Technology transformation

Ambition:

To compete and differentiate in a rapidly evolving environment Telcos need to offer agility and a fast time-to-market for customer facing services.

Core IT, namely the backend, needs to be robust and safe. Personal data is sensitive and shall never be compromised in favour of agility.

Problem statement:

Customer-facing IT is ‘hard-wired’ to backend systems due to shortcuts and tactical solutions made in the past. Therefore further development is time-consuming and costly. A radical simplification of the IT stack and its frontend capabilities (technology, process and skillsets) is required.

Direction:
The Need/Feed model

To achieve agility in customer facing IT without jeopardising core IT stability and security a clean separation of front- from the back-end is required.

  • Frontend defines the data-need.
  • Core-IT (backend) provides the data-feed.

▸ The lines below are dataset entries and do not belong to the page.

Task: estimate the transition-state theory on r²SCAN+rVV10 result for dichlorobis(cyclopentadienyl)hafnium adsorbed on a full inhibitor layer of butanethiol (bound by BuSH + OH* → C4H9S* + H2O; 3.3 per nm²) on a-HfO2 slab with 6.7 surface OH per nm² (1.19 nm² cell) (remark: not checked against measurements; one patch of a glass that a learned potential made; with estimated vibrations).
Answer: kB T² d ln k_des/dT for molecular desorption at 250 °C 0.72 eV, log10 of the desorption prefactor of the molecularly adsorbed species in s⁻¹ at 250 °C 17.6, lg(k_des/s⁻¹), molecular desorption, T = 150 °C 9.1, lg(k_des/s⁻¹), molecular desorption, T = 250 °C 10.7 and lg(k_des/s⁻¹), molecular desorption, T = 350 °C 11.8

Task: estimate the transition-state theory on ωB97M(2)//PBE0-D3(BJ) result for the gas-phase reaction Ta(NEt2)5 + NH3 → Ta(NH2)(NEt2)4 + HNEt2 (remark: not checked against measurements; the barrier from the reactants' complex may be much higher).
Answer: common logarithm of the pseudo-unimolecular rate constant in s⁻¹ at 200 °C with the co-reactant at 100 Pa -2.5, common logarithm of the pseudo-unimolecular rate constant in s⁻¹ at 300 °C with the co-reactant at 100 Pa -1.8 and common logarithm of the pseudo-unimolecular rate constant in s⁻¹ at 400 °C with the co-reactant at 100 Pa -1.2

Q: What does r²SCAN ΔSCF on r²SCAN+rVV10 geometries give for an N atom (in C4H11N2, which has no bond to the surface; bonded to H and 2 C; donating an H bond to O; N-C 1.32 to 1.46 Å) of reacted N,N'-dimethylacetamidine (turned into C4H11N2 (with H from the slab, with no bond to the surface)) on α-cristobalite SiO2(101) surface with 4.9 single silanol groups per nm² (coverage 0.61 per nm²) (remark: not checked against measurements; other products may be lower)?
A: The core-level N 1s binding-energy shift (relative to N bonded to H and 2 C in gaseous HMe-amd) is 0.66 eV, the initial-state part of the N 1s shift (relative to N bonded to H and 2 C in gaseous HMe-amd) is 1.62 eV and the final-state (screening) part of the N 1s shift (relative to N bonded to H and 2 C in gaseous HMe-amd) is -0.96 eV.

Q: What does optB88-vdW//rev-vdW-DF2 give for BN(C(CH3)(NCH3))(CH3)(ads) on Ni(111) (remark: the same calculation in rev-vdW-DF2 missed its lab check)?
A: The formation energy ΔEf with respect to gaseous BH3, NH3, CH4 and H2 is 1.26 eV.

Q: What does ωB97X-D3(BJ) give for gaseous FeCp(SiH3)(CO)2 (name: dicarbonyl(cyclopentadienyl)(silyl)iron)?
A: The Hirshfeld atomic charge of Fe is -0.03 e, the total Hirshfeld charge of the cyclopentadienyl group is 0.15 e, the Hirshfeld charge of the silyl group is -0.11 e and the charge per CO ligand (Hirshfeld) is -0.01 e.

Task: estimate the RPBE ΔSCF on r²SCAN+rVV10 geometries result for an O atom (in OH; bonded to H, and to 3 Ru of the surface) of reacted atomic O (turned into OH (with H from the slab, on Ru)) on (0001) surface of ruthenium with every fcc hollow occupied by one hydrogen atom (coverage 0.99 per nm²) (remark: other products may be lower).
Answer: O 1s core-level binding energy relative to EF (calibrated against one experimental peak) 531.41 eV

Q: What does PBE0-D3(BJ)//ωB97X-D3(BJ) give for the gas-phase dissociative ionization e⁻ + Ta(NtBu)(NH2)2 → Ta(NtBu)(NH2) + NH2⁺ + 2 e⁻ (remark: not checked against measurements)?
A: The thermochemical reaction threshold ΔE(0 K) is 15.60 eV.

Q: What does rev-vdW-DF2 give for the elementary step SiH2Cl2* → SiH2Cl* + Cl* at the Co/Si-terminated (100) surface of CoSi (remark: this method missed its lab check; it probably has a faster way to split)?
A: The energy barrier for the surface reaction from the adsorbed initial state is 0.42 eV and the ETS − E(gas-phase reactant) is -1.24 eV.

Task: estimate the rev-vdW-DF2 result for O adatom on Al/Ni-terminated NiAl(110).
Answer: minimum adsorbate–surface O–Al distance 1.81 angstrom and minimum adsorbate–surface O–Ni distance 1.99 angstrom

Q: What does DFT (r2SCAN) give for a lattice vacancy in bcc tungsten (remark: the same calculation in PBEsol missed its lab check)?
A: The trace of the relaxation volume tensor is -5.8 Å3, the strain derivative of the formation energy under tensile biaxial strain in the (110) plane is 137 meV/% and the dE_f/dε (uniaxial stress ∥ [100], tensile ε > 0) is 54 meV/%.

Task: estimate the PBE0-D3(BJ)//ωB97X-D3(BJ) result for the gas-phase ion-pair formation e⁻ + C4F10 → n-C3F7⁻ + CF3⁺ + e⁻ (parent molecule: decafluorobutane) (remark: not checked against measurements).
Answer: thermochemical reaction threshold ΔE(0 K) 10.94 eV

Task: estimate the scalar-relativistic r²SCAN result for a pair of neutral N and Te atoms in vacuum (lowest electronic state found).
Answer: E(HOMO) at a distance of 0.45 Å -3.56 eV, E(HOMO) at a distance of 0.5 Å -3.31 eV, E(HOMO) at a distance of 0.6 Å -2.82 eV, E(HOMO) at a distance of 0.7 Å -2.37 eV, E(HOMO) at a distance of 0.8 Å -2.81 eV and E(HOMO) at a distance of 0.9 Å -3.73 eV

Q: What does ωB97X-D3(BJ) give for gaseous HfF4(NCMe)⁻ (doublet, anion of: (acetonitrile)tetrafluorohafnium)?
A: The maximum Hirshfeld spin population on a single F atom is 0.01 and the Hirshfeld spin population on the acetonitrile ligand is 0.90.

Task: estimate the TASK on r²SCAN geometries result for bulk GaAs (F-43m) in which 3.7% of the gallium sites are occupied by tin (impurity density 8.1×10²⁰ cm⁻³) (periodic array of neutral dopants, at the undoped r2SCAN lattice, no spin-orbit coupling) (remark: the same calculation in HSE06 missed its lab check).
Answer: optical band gap widening of the undoped host with the same number of electrons in the rigid-band model 0.763 eV, m*_opt (undoped host, rigid bands, same electron concentration) 0.214 m_e and unscreened free-carrier plasma energy from rigid filling of the undoped host's conduction bands to the same electron concentration 2.29 eV

Q: What does r²SCAN ΔSCF on r²SCAN+rVV10 geometries give for a C atom (in C4H10Ga; bonded to 3 H and C; C-C 1.53 Å) of reacted GaEt3 (split into C4H10Ga (on Mo) and C2H5 (on Mo)) on uncovered (110) face of molybdenum (coverage 0.89 per nm²) (remark: not checked against measurements; other products may be lower; a charge-transfer final state, so the main line may lie higher)?
A: The C 1s CLS (reference: C bonded to 3 H and C in gas-phase Et3Ga, work function φ of the adsorbate-free surface added) is -1.01 eV and the final-state (screening) part of the C 1s shift (relative to C bonded to 3 H and C in gaseous GaEt3, after adding the adsorbate-free surface's work function) is -1.82 eV.

Task: estimate the ωB97M-V//r²SCAN+rVV10 result for the reaction Hf-N-H* + Si2Cl6 → Hf-N-Si(SiCl3)Cl2* + HCl (next cycle's ligand exchange; following N-H* + HfCl4 → N-HfCl3* + HCl and then N-HfCl3* + NH3 → N-HfCl2(NH2)* + HCl and then N-HfCl2(NH2)* + NH3 → N-HfCl(NH2)2* + HCl and then N-HfCl(NH2)2* + NH3 → N-Hf(NH2)3* + HCl; the grafted Hf is bonded to one N and two NH2 of the surface; SiCl3 = trichlorosilyl) on β-Si3N4(0001) surface with 6.0 NH2/nm² and 6.0 NH/nm² (1.50 nm² cell) (remark: r2SCAN+rVV10 missed its lab check on barriers; a higher saddle may lie on the way; a lower path may exist).
Answer: activation barrier from the adsorbed state 0.57 eV, transition state energy with respect to the isolated reactants -1.37 eV, reverse barrier from an intermediate 0.10 eV and overall energy barrier including desorption (largest rise from any state to a later one) 1.20 eV

Q: What does DFT (PBEsol) give for a silicon monovacancy in alpha-molybdenum disilicide in I4/mmm (remark: not checked against measurements)?
A: The ΔEf at a hydrostatic volume change ΔV/V0 = -1.5% is -72 meV, the ΔEf at a hydrostatic volume change ΔV/V0 = +1.5% is 63 meV, the change in defect formation energy at -2% biaxial strain in the (001) plane is -571 meV, the change in defect formation energy at +2% biaxial strain in the (001) plane is 428 meV, the strain-induced shift in formation energy, uniaxial stress along [100], ε = -1% is -118 meV and the strain-induced shift in formation energy, uniaxial stress along [100], ε = +1% is 68 meV.

Q: What does harmonic transition-state theory on RPBE//rev-vdW-DF2 give for CH2N* → CH2* + N* on the Hf/N-terminated HfN(100) surface (remark: the program warned about an electronic state)?
A: The log10(kf/s⁻¹) at 200 °C is -9.0, the log10(kf/s⁻¹) at 300 °C is -5.5, the log10(kf/s⁻¹) at 400 °C is -3.0 and the lg(k_rev/s⁻¹) at 300 °C, site-normalised, unit coverages is 7.0.

Q: What does r²SCAN+rVV10 give for a freestanding (011)-oriented ZrO2 thin film 8 cation layers thick, cut from the ferroelectric orthorhombic Pca2_1 phase (polar axis c, with 1 × (Cl⁻ added on the positive face and H⁺ added on the negative face) per 38 Å² cell) (remark: not checked against measurements)?
A: The average M–O_2c bond length on the negative polar face is 2.07 angstrom, the Bader charge averaged over O atoms bound to 2 cations on the face with negative polarization charge is -1.31 e, the average M–O_3c bond length on the negative polar face is 2.13 angstrom, the Bader charge averaged over O atoms bound to 3 cations on the face with negative polarization charge is -1.32 e, the average cation–OH bond length for 2-fold coordinated OH on the negative polar surface is 2.22 angstrom and the mean Bader charge of μ_2-OH on the face at the negative end of the polarization is -0.72 e.

Q: What does DFT (PBEsol) give for vacancies created by randomly removing Ca atoms in Al-Ca compound Al4Ca in I4/mmm (6.0 per 100 lattice sites, or 30% of the Ca sites) (remark: a cell changed shape, which a film might not allow)?
A: The atomic RMSD from ideal lattice sites is 0.11 angstrom and the largest principal strain against the perfect crystal at equal volume (in any cell, uncertain by up to 2 points) is 3.7 %.

Q: What does r²SCAN with spin–orbit coupling + Boltzmann transport with a constant relaxation time give for hafnium silicide (Hf3Si2) in P4/mbm (r2SCAN structure) (remark: the same calculation in r2SCAN missed its lab check on Hall coefficients for a constant mean free path; a component's sign depends on the scattering that is assumed)?
A: The ordinary RH at 295 K (H ∥ a, low-field limit, negative if electron-like) is -0.636 ×10⁻¹⁰ m³/C, the initial slope dρ_H/dB of the ordinary Hall resistivity at 295 K for B ∥ c (negative if electron-like) is 1.56 ×10⁻¹⁰ m³/C and the 295 K ordinary Hall coeff. (low field, avg. over directions, − for electrons, + for holes) is 0.096 ×10⁻¹⁰ m³/C.

Task: estimate the scalar-relativistic ωB97M-V result for a pair of neutral Ga and Te atoms in vacuum (lowest electronic state found, head-on collision, by centre-of-mass energy) (remark: not checked against measurements).
Answer: apsis of the collision at 1 eV 1.872 angstrom, apsis of the collision at 3 eV 1.789 angstrom, apsis of the collision at 10 eV 1.617 angstrom, apsis of the collision at 30 eV 1.394 angstrom, apsis of the collision at 100 eV 1.121 angstrom and apsis of the collision at 300 eV 0.890 angstrom

Q: What does hybrid DFT (HSE06) give for germanium-doped tetragonal Hf0.5Zr0.5O2 (P42/nmc) with 3.12% of cation sites taken by Ge and 3.12% of O sites empty without charge compensation (stress-free, one quasi-random Zr16Hf15GeO62 cell) (remark: the same calculation in r2SCAN+rVV10 missed its lab check; the tetragonal cell is distorted, and is tetragonal only on average; linear only in small fields; functionals disagree widely)?
A: The average clamped static dielectric constant is 42.3, the minimum principal static dielectric constant (clamped, constant strain) is 19.7, the ε2^S (static, ε1^S ≤ ε2^S ≤ ε3^S, principal values) is 45.1 and the largest eigenvalue of the static dielectric tensor at fixed strain is 62.2.

Q: What does rev-vdW-DF2 with HSE06 band edges give for lithium replacing gallium in zinc-blende gallium(III) arsenide (with the pure elements as reservoirs) (remark: not checked against measurements)?
A: The formation energy with the Fermi level at midgap is 0.56 eV and the equilibrium charge state for a mid-gap Fermi level is -2 e.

There is no integration required. Sensitive logic is compiled by core IT and served to the front-ends.

 

Note:

The orchestration layer

In this overly simplified visualisation the orchestration layer is depicted as the ‘lid’ on core IT (normalisation, harmonisation, orchestration). In practice this layer could be much more versatile and act as an mediator between the agile and more waterfall development domains. A versatile orchestration layer can add intelligence and serve as a laboratory for front-end UX. The ‘conceptual’ flexibility of the orchestration layer will provide a foundation for iterative experiments in the front-end user experience (both in operational process and UX). Once  your front-end teams arrive at a sustainable business logic or synergy, then the capability can be replicated underneath the orchestration in the Core IT domain.